Thanks to the ending of the last film – “He ate a baby out of his wife?!?” – even this lackadaisical start is tinged with the hope of something completely off the wall occurring. So when Bella’s Dad comes to visit the newborn it’s not beyond the realms of possibility that the newly turned Bella might eat her father, Movember moustache and all. That SPOILER ALERT she doesn’t, brings us back to earth with the realisation that this might just be a fairly standard series ending.
But Twilight has never been a standard series and as Jacob (the werewolf one) has to explain to the girl he used to love that he’s now in love with her one-week-old daughter, Renesmee (“Gesundheit!”), you start to think that director Bill Condon deserves an Oscar for being astute enough to embrace and balance the giggles. The much maligned Taylor Lautner deserves some kudos too for a duo of scenes that are (hopefully intentionally) hysterically funny, thus making the “everything is hunky dory, boring and snory” opening the tiniest bit more tolerable.
Thankfully for everyone it’s not long before Michael Sheen, the absolute best thing in the series, shows up threatening to throw babies into fires and it all becomes quite entertaining again. Complete bollocks, of course, but entertaining bollocks nonetheless. As it races towards the end the film lacks the delivery of a huge climax to rival those other franchise closers, for example there’s no ‘Siege of Hogwarts’ from that other literary phenomenon that finally became interesting at the closing hurdle, but what it lacks in grandiosity it makes up for in severed heads. And everyone likes a good multiple severed heads finale.
As ever, from New Moon on, Breaking Dawn – Part Two isn’t going to win any converts and virtually every word here, positive or negative isn’t going to influence anyone’s opinion one iota. For Twiglets (the proper name for Twilight fans as Twi-hards just feels mean) it’s enough that they get to scream “Ermahgerd” at R-Patz and K-Stew one last time. For haterz who simply havez to hatez it’ll be like fangs on a chalkboard.

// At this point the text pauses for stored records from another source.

{"compound": "cesium americium oxide (Cs5AmO6)", "space_group": "C2/m, no. 12", "method": "r2SCAN", "O 2p PDOS per atom integrated over occupied states": 4.8, "normalized first moment of the occupied O 2p projected density of states about the VBM [eV]": -2.22}
{"compound": "vanadium chromium aluminum carbide (VCrAlC)", "space_group": "P-3m1, no. 164", "method": "r2SCAN", "average V Bader charge [e]": 1.01, "average Cr Bader charge [e]": 0.64, "average Al Bader charge [e]": -0.01, "average C Bader charge [e]": -1.64}
{"compound": "Ag7SbSe6", "space_group": "R3", "method": "r2SCAN", "average Ag Bader charge [e]": 0.33, "average Sb Bader charge [e]": 1.18, "average Se Bader charge [e]": -0.58}
{"compound": "CsU2P3O12", "space_group": "P2_1/c, no. 14", "method": "r²SCAN+U", "hole effective mass along the a axis [m_e]": 16}
{"compound": "PrTlP2S7", "space_group": "P2_1/c, no. 14", "method": "r²SCAN+rVV10", "Tl 6s PDOS per atom integrated over occupied states": 2.0, "normalized first moment of the occupied Tl 6s projected density of states about the VBM [eV]": -3.65, "Tl 6p PDOS per atom integrated over occupied states": 0.8, "Pr 5d PDOS per atom integrated over occupied states": 1.8, "P 3p PDOS per atom integrated over occupied states": 2.8, "S 3p PDOS per atom integrated over occupied states": 4.5}
{"compound": "barium strontium lanthanum sulfide (Ba2SrLaS4)", "space_group": "P2/m, no. 10", "method": "r²SCAN+rVV10", "optical reflectivity R at 450 nm [%]": 12, "optical reflectivity R at 550 nm [%]": 7, "optical reflectivity R at 633 nm [%]": 5, "optical reflectivity R at 650 nm [%]": 5}
{"compound": "potassium silver iridium bromide (K2AgIrBr6)", "space_group": "R-3, no. 148", "method": "r²SCAN+rVV10", "distance between the nearest iridium and bromine atoms [Å]": 2.51, "distance between the nearest silver and bromine atoms [Å]": 2.81, "distance between the nearest potassium and bromine atoms [Å]": 3.23}
{"compound": "Eu4P2I3", "space_group": "P-3m1, no. 164", "method": "r²SCAN+rVV10", "Eu 5d PDOS per atom integrated over occupied states": 1.5, "Eu 4f PDOS per atom integrated over occupied states": 6.8, "occupied Eu 4f band centre relative to EF [eV]": -0.28, "P 3p PDOS per atom integrated over occupied states": 3.9, "occupied P 3p band centre relative to EF [eV]": -1.71, "I 5p PDOS per atom integrated over occupied states": 5.2}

First-principles data

wurtzite zinc monosulfide (P6₃mc, #186), Zn-site Hf (Hf_Zn), 1/18 substitution | PBEsol+SOC (remark: doubtful: the moment doesn't fit the electron count, so bands are partly filled on this k-mesh) | M_tot per cell 1.717 μB | max. atomic spin moment m_s 0.845 μB | magnitude of the largest atomic orbital magnetic moment 0.209 μB
rhombohedral RaB₂SnO₆ (R3̄, #148), O-site P (P_O), 1/18 substitution | r²SCAN (remark: doubtful: the cell isn't fully relaxed) | M_tot per cell 1 μB | max. atomic spin moment m_s 0.317 μB
monoclinic AgGaSe₂O₈ (C2/m, #12), Se-site vanadium, 1/8 substitution | r2SCAN+D3(BJ) | M_tot per cell 1 μB | max. atomic spin moment m_s 0.224 μB
LiNbO3-type zinc metatitanate (R3c, #161), O-site As (As_O), 1/24 substitution | SCAN+rVV10 | M_tot per cell 1 μB | max. atomic spin moment m_s 0.343 μB
rhombohedral Al₆C₃N₂ (R3̄m, #166), Al-site Si (Si_Al) (next to 1 C and 3 N), 1/24 substitution | PBEsol (remark: doubtful) | M_tot per cell 0.125 μB | max. atomic spin moment m_s 0.003 μB
monoclinic Ba₂V₃O₉ (P2₁, #4), Ba-site K (K_Ba) (10-fold site), 1/4 substitution | r2SCAN+rVV10 | M_tot per cell 1 μB | max. atomic spin moment m_s 0.619 μB
trigonal Hf₃Zr₂SSe₉ (P3m1, #156), Se-site Cl (Cl_Se) (site 1 of 9), 1/36 substitution | rVV10 (remark: doubtful) | M_tot per cell 0.292 μB | max. atomic spin moment m_s 0.050 μB
Li2O (Fm-3m), Ru substituting for Li, 1 in 32 | Hartree-Fock | M_tot per cell 3 μB | max. atomic spin moment m_s 2.532 μB
BaSrSi (Pnma), neutral Sr vacancy, 24-atom cell | PBEsol (remark: doubtful: the moment doesn't fit the electron count, so bands are partly filled on this k-mesh) | M_tot per cell 1.131 μB | max. atomic spin moment m_s 0.176 μB
trigonal Ga₅Al₃Se₇S (P3m1, #156), Se-site P (P_Se) (site 3 of 7), with 14.3% phosphorus | r2SCAN+rVV10 (remark: doubtful) | M_tot per cell 0.225 μB | max. atomic spin moment m_s 0.070 μB
Ni2Mo3O8 (P63mc), Ga substituting for Ni (4-fold site), 1 in 4 | mBEEF (remark: doubtful: the moment doesn't fit the electron count, so bands are partly filled on this k-mesh) | M_tot per cell 6.529 μB | max. atomic spin moment m_s 1.664 μB
monoclinic SrAgVO₄ (P2₁/m, #11), vanadium-site Mo (Mo_V), 1/4 substitution | BEEF-vdW | M_tot per cell 0.991 μB | max. atomic spin moment m_s 0.405 μB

The hard to digest truth is The Twilight Saga as a whole was hard to hate. Virtually impossible not to laugh at, but hard to hate.
Subjectively The Twilight Saga is the definition of a three star series (five if you’re a fan, one star if you lack even the slightest sense of humour) and Breaking Dawn – Part Two is the definition of a three star film. It has moments that will entertain even the most ardent hold-outs – mainly Michael Sheen related – but it ends as it started, a franchise for fans and no-one else.